> Exercise set:
1: Using the supplied text on Trump and condolences, decide whether each statement below agrees with it. Reply yes or no for each and quote the exact words that settle it.
(a) The soldier's mother has kept silent about the matter.
(b) John Kelly took Trump's side in the dispute.
(c) The writer thinks most people are good at consoling those they know well.
2: Answer these questions from the supplied text on Trump and condolences.
(a) In which country was the soldier killed?
(b) What does the text say Trump doesn't feel?
(c) For whom have Trump and Kelly made things worse?
**** Supplied text
Trump and condolences

Trump said something insensitive to the widow of a soldier recently killed in Niger. She also said Trump struggled to remember her husband's name. And Trump has been in a name-calling spat with a Congressional Democrat, Frederica S. Wilson, over not just his initial remarks to the widow but also his subsequent efforts to deny that he said what he said. Even White House chief of staff John Kelly has gotten into the fray, backing his boss and belittling Wilson.

This is a big deal to the family, of course, and I can't blame them (including the soldier's mother, who has also weighed in) for being upset.

However, why the hell are the rest of us following this story?

Trump didn't commit gross malfeasance here. He was simply Trump, a man who doesn't feel empathy — who, by the evidence of a lifetime's worth of stories, doesn't even comprehend it on an intellectual level. And be honest: most of us are not good at consoling even those we know well, and the most skilled and empathetic can drop the ball now and then.

So at a human level, however much you may hate Trump, cut him some slack about the call. You might have stuck your foot in your mouth, too, if you were simultaneously contending with the other demands of the presidency.

His subsequent denial and fight-picking with Wilson are a different matter, of course: he was a whiny idiot for getting into it with her, and Kelly lost a lot of his own patina by joining his boss in the pile-on. Whether you think Wilson behaved appropriately by calling Trump out in the first place, Trump and Kelly have made things worse for the White House.
********
**** Dataset content
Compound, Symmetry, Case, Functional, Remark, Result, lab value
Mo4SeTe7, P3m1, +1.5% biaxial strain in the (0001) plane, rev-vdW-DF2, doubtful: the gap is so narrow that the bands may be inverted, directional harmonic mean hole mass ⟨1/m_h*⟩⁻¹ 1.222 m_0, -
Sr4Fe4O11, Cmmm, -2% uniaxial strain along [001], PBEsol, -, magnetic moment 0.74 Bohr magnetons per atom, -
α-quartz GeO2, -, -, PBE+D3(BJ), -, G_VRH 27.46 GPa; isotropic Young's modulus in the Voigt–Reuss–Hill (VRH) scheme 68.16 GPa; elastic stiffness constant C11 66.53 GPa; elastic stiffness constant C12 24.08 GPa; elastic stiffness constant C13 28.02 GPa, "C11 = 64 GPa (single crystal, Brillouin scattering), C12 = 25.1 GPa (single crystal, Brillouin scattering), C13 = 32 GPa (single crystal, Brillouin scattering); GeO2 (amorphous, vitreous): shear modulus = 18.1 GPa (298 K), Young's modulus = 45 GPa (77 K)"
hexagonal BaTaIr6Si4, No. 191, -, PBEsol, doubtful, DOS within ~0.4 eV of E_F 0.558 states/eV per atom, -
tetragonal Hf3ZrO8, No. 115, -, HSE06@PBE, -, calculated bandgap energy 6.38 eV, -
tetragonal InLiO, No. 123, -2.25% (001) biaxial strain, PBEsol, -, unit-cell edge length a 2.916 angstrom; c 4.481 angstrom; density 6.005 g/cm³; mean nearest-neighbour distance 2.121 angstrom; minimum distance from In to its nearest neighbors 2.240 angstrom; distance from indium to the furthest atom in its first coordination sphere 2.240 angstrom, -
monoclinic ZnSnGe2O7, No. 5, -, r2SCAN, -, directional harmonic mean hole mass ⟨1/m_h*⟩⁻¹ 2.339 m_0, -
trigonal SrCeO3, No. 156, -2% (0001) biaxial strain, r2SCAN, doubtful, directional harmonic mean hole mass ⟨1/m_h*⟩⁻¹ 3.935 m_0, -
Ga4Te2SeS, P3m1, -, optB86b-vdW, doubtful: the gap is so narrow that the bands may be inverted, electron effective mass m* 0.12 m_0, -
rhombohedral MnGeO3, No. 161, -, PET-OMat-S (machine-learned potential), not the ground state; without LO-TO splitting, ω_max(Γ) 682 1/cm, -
********
> Responses by task:
1:
(a) No: "including the soldier's mother, who has also weighed in"
(b) Yes: "backing his boss and belittling Wilson"
(c) No: "most of us are not good at consoling even those we know well"

2:
(a) The soldier was killed in Niger.
(b) It says he doesn't feel empathy.
(c) They have made things worse for the White House.